By Alex MacDonald
LONDON--U.K.-listed, India-focused natural resources company
Vedanta Resources PLC (VED.LN) said Wednesday it expects to reap
more free cashflow from its operations as its pares down a capital
expenditure program that fueled its significant production growth
over the past three years.
"We have crossed the inflection point where now free cashflow
exceeds the capex requirements," Vedanta's Chief Executive MS Mehta
told Dow Jones Newswires in an interview. "Our overall capex is
tapering off" in coming years, he added.
The company has invested $18.7 billion in its operations over
the last three years with $8.6 billion dedicated to growth projects
and $10 billion spent on the purchase of a majority stake in oil
and gas explorer Cairn India Ltd. (532792.BY), Zinc International
from Anglo American PLC (AAL.LN) and its Liberia iron ore
project.
In the last financial year, free cashflow exceeded capital
expenditure for the first time since it began executing its major
capital expenditure program. Free cashflow was $3.4 billion
compared to $2.7 billion in capital expenditure.
The FTSE-100 miner now expects to spend $3.3 billion on growth
projects in the fiscal year ending March 31, 2014 after spending an
estimated $3.2 billion in this financial year.
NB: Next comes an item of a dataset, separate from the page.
r2SCAN gives the (11-22) surface of AlCo3Sc2 in P6_3/mmc, #194 a surface energy of 1.9 J/m2. r2SCAN predicts that the (111) surface of NiAcC2 in Pmc2_1, #26 (no spin) has a surface energy of 1.0 J/m2. r2SCAN gives the (023) surface of GeV2O5 in Cmcm, #63 a surface energy of 1.1 J/m2. r2SCAN predicts that the (100) surface of WSr3O6 in Cc, #9 has a surface energy of 1.0 J/m2. r2SCAN gives the (110) surface of V2Cu2O7 in Fdd2, #43 a surface energy of 0.5 J/m2. r2SCAN gives the (001) surface of AlSi2As in I-42d, #122 a surface energy of 0.8 J/m2. r2SCAN predicts that the (100) surface of W2Cs3Si2N8 in Pmm2, #25 has a surface energy of 0.9 J/m2. r2SCAN predicts that the (110) surface of GaCu2Ca2 in Immm, #71 has a surface energy of 0.8 J/m2. r2SCAN predicts that the (10-1) surface of IrNi3O8 in P2/m, #10 has a surface energy of 0.7 J/m2. r2SCAN predicts that the (11-20) surface of Al2Fe3MnWV in R3m, #160 (no spin) has a surface energy of 3.3 J/m2. r2SCAN predicts that the (11-22) surface of Pd2CaB in P6_222, #180 has a surface energy of 1.3 J/m2. r²SCAN+rVV10 gives the (11-1) surface of SnCd30Se21S11 in Cm, #8 a surface energy of 0.5 J/m2. r2SCAN gives the (103) surface of Ir2PdO6 in P4_2/mnm, #136 a surface energy of 1.6 J/m2. r²SCAN+rVV10 gives the (01-12) surface of Zr3Y5N8 in R-3m, #166 a surface energy of 1.6 J/m2. r2SCAN predicts that the (112) surface of Al2InZr in I4/mmm, #139 has a surface energy of 1.2 J/m2. r²SCAN+rVV10 predicts that the (211) surface of SnBaAs2 in I-42d, #122 (remark: perhaps lowered by a distortion) has a surface energy of 0.6 J/m2. r2SCAN gives the (01-15) surface of MnNi3Al4 in R-3m a surface energy of 1.8 J/m2. r²SCAN+rVV10 predicts that the (-111) surface of PtGe5As2 in P-1, #2 has a surface energy of 1.0 J/m2. r2SCAN predicts that the (0001) surface of Ga4V7O16 in R-3m has a surface energy of 0.8 J/m2. r2SCAN gives the (11-1) surface of La2TiN3 in C2/c a surface energy of 1.2 J/m2. r2SCAN gives the (10-17) surface of LiNbO3-type ZnPbO3 (remark: may be polar) a surface energy of 1.3 J/m2. r²SCAN+rVV10 gives the (210) surface of cadmoindite (In2CdS4) a surface energy of 0.8 J/m2. r2SCAN gives the (107) surface of Au2Cu in I4/mmm, #139 a surface energy of 1.0 J/m2. r²SCAN+rVV10 gives the (101) surface of In3TlP4 in I-42m, #121 a surface energy of 0.9 J/m2. r2SCAN predicts that the (210) surface of Cd2MgCaS4 in Pc, #7 has a surface energy of 0.5 J/m2. r2SCAN predicts that the (021) surface of Ba3Si6O12N2 in Cm, #8 has a surface energy of 0.9 J/m2. r²SCAN+D4 gives the (0001) surface of Sb9Te4 in R-3m, #166 a surface energy of 0.2 J/m2. r2SCAN predicts that the (131) surface of Sn6NiDy2 in Cmmm, #65 (no spin) has a surface energy of 0.9 J/m2. r2SCAN predicts that the (107) surface of TaW4 in I4/mmm has a surface energy of 3.7 J/m2. r²SCAN+rVV10 predicts that the (111) surface of Tl4BrCl3 in Im-3m has a surface energy of 0.3 J/m2. r2SCAN predicts that the (10-14) surface of BaAl2O7B2 in R32, #155 has a surface energy of 0.8 J/m2. r2SCAN predicts that the (100) surface of RaTaO3 in Pm-3m has a surface energy of 1.3 J/m2.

Capital expenditure
will then drop to $1.3 billion in financial 2015.
Vedanta said it plans to invest a total of $2.1 billion on
metals and mining projects up to 2015 and $1.2 billion on oil and
gas exploration in the Indian state of Rajasthan until 2014.
It has alotted a further $2.6 billion in flexible capital
expenditure, which is contingent on securing regulatory approvals.
It has allotted $1.8 billion for aluminum, copper and iron ore
projects until 2015 and a further $0.8 billion for oil and gas
investment outside of Rajasthan until 2014.
MS Mehta declined to provide a figure on how much the free cash
flow would grow in coming years during a call with journalists.